For Burke, who tragically lost his son Brendan in a car accident on Feb. 5, it was a moment of levity in what has otherwise been a painful time for the main architect of the U.S. Team.
“Steve Yzerman is a real smart man,” Team USA’s general manager said. “He’s trying to take some of that pressure off Canada, which I might mention in passing is glacial and unremitting and unrelenting. I can’t imagine how they’re going to function in this environment but they’ll find a way, I’m sure.
“The pressure started building on Team Canada the day that Vancouver got the bid. When they announced that the Olympics were coming here that’s when the expectations began.”
Great expectations are not something the U.S. Team has to deal with. With so much attention paid to the Russians, Canadians and Swedes, the Americans are flying under the radar in Vancouver. And that’s just the way Burke and head coach Ron Wilson like it.
“I don’t know who’s taking bets on tournaments like this one, but I assume there are books somewhere. If you look, the money is going to be on Canada. There will be a lot of money bet on the Russians, too,” Burke said.
“No one is talking about our ability to win here but us, and that’s just fine with us.”
After years of relying on “the greatest generation” of players, USA Hockey has turned the page and is writing a new chapter using a new cast of American players this time around. Gone are the household names such as Chelios, Modano, Guerin and Weight. They are replaced with a new breed of U.S. players, who on average are five years younger than when their predecessors competed at the Torino Olympics in 2006.

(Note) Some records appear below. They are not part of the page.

Q: What does DFT-PBEsol give for cleavage through a sheet of Y on Co sites in the (0001) plane of Co (space group P63/mmc) (4.78 Y per nm² or 1 per 4 primitive cells of the plane, neutral cell, cut between atomic planes 1.98 Å apart) (remark: this method missed its lab check)?
A: The relaxed ΔW_sep per Y atom (bulk-to-surface E_seg, negative if embrittling) is -3.12 eV and the relative change in relaxed cleavage energy compared with the pristine crystal is -47.2 %.

Task: estimate the DFT-r2SCAN result for cleavage through a sheet of Y on Al sites in the (10-10) plane of AlN (space group P63mc) (wurtzite structure, 1.62 Y per nm² or 1 per 4 primitive cells of the plane, neutral cell, cut between atomic planes 1.79 Å apart, with Al and N outermost on both sides) (remark: not checked against measurements; may depend on the slab's thickness).
Answer: relaxed ΔW_sep per Y atom (bulk-to-surface E_seg, negative if embrittling) -2.23 eV, relative change in relaxed cleavage energy compared with the pristine crystal -11.9 % and relaxed work of separation W_sep (both surfaces combined) 4.27 J/m²

Q: What does PBEsol on rescaled r2SCAN geometries give for cleavage through a sheet of Y on Cu sites in the (111) plane of Cu (space group Fm-3m) (4.52 Y per nm² or 1 per 4 primitive cells of the plane, neutral cell, cut between atomic planes 2.06 Å apart) (remark: the same calculation in r2SCAN missed its lab check)?
A: The relaxed ΔW_sep per Y atom (bulk-to-surface E_seg, negative if embrittling) is -2.07 eV and the relative change in relaxed cleavage energy compared with the pristine crystal is -45.8 %.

“There was a lot of soul searching on turning the page,” Burke said. “I keep stealing Tom Brokaw’s expression, the greatest generation of U.S. players that did such a marvelous job of representing the U.S. and winning the World Cup.

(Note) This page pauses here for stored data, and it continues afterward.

DFT results

Q: What does HSE06 give for MgZnO₂ [P3m1]?
A: The calculated smallest direct gap is 3.520 eV.
In experiments on MgZnO2 (alloy, P63mc), the band gap is 4.5 eV (film).

Task: estimate the PET-MAD-S 1.6+D3(BJ) (machine-learned potential) result for HfSnO₄ [Cmmm].
Answer: volume 12.2 Å³ per atom

Q: What does HSE06 give for MnFeIn₂ [Fm-3m]?
A: The formation energy is 0.14 eV per atom.

Q: What does HSE06 give for GdSiO [C2/m]?
A: The volume is 17.8 Å³ per atom.

Q: What does HSE06 give for ZrPt₂S₂Te₄ [P3m1] ((0001)-plane biaxial strain: +0.75%)?
A: The density of states within about 0.2 eV of the Fermi level is 0.264 states/eV per atom.

Q: What does PBEsol give for Ba₂Sc₂P₂C [I4/mmm]?
A: The density is 4.520 g/cm³, the mean distance to the nearest neighbour is 2.559 Å, the lattice constant a is 4.421 Å, the lattice constant c is 16.49 Å and the mean distance from the C site to its 4 nearest neighbours is 2.210 Å.

Q: What does SCAN+rVV10 give for CdInGaSe₂Te₂ [C2]?
A: The formation energy is -0.51 eV per atom.

Task: estimate the r2SCAN result for TaSi [Pnma] (+0.5% uniaxial deformation along [001]) (remark: without LO-TO splitting).
Answer: highest zone-center phonon 450 cm⁻¹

“This is definitely a younger group but hopefully that brings some enthusiasm. Sometimes you don’t know any better than to go all out.”

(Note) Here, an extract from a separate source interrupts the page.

Calculated properties

Compound	Space group	Theory	Relative mass loss Δm/m_0 for the first S removal step [%]
LuAcS₃	Cmcm	r2SCAN meta-GGA	5.1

Burke has taken some heat since the team was announced on New Year’s Day at Boston’s Fenway Park. He knows that criticism comes with the territory, but he stands behind the selections made by he and his consortium of American general managers.
“We’ve been criticized just about every place I go. Why isn’t this guy on the team? Why isn’t that guy on the team?” Burke said. “It’s a small wedding folks. There are 23 chairs at the table. That’s it. There are more talented United States players then we’ve ever had, so when people ask ‘why isn’t this guy on the team?’ it’s because we think we have better players.”
He’s ready to start silencing his detractors. The first opportunity comes Tuesday at high noon when the U.S. faces off against a Swiss team that has been together for quite some time.
After shocking the Canadians, 2-0, in Torino four years ago, the Swiss create a stiff opening challenge for the Americans. After that the U.S. faces Norway on Thursday before the big showdown on Sunday against Canada.
Not only will the U.S. be facing a superstar lineup, it will have to deal with a hostile crowd of more than 18,000 screaming fans inside Hockey Canada Place.
“We know we’re the villain up here and know that nobody is going to be cheering for us outside of American fans,” Wilson said. “It’s going to be a hostile environment and having a young team hopefully we’ll be able to function in that environment.”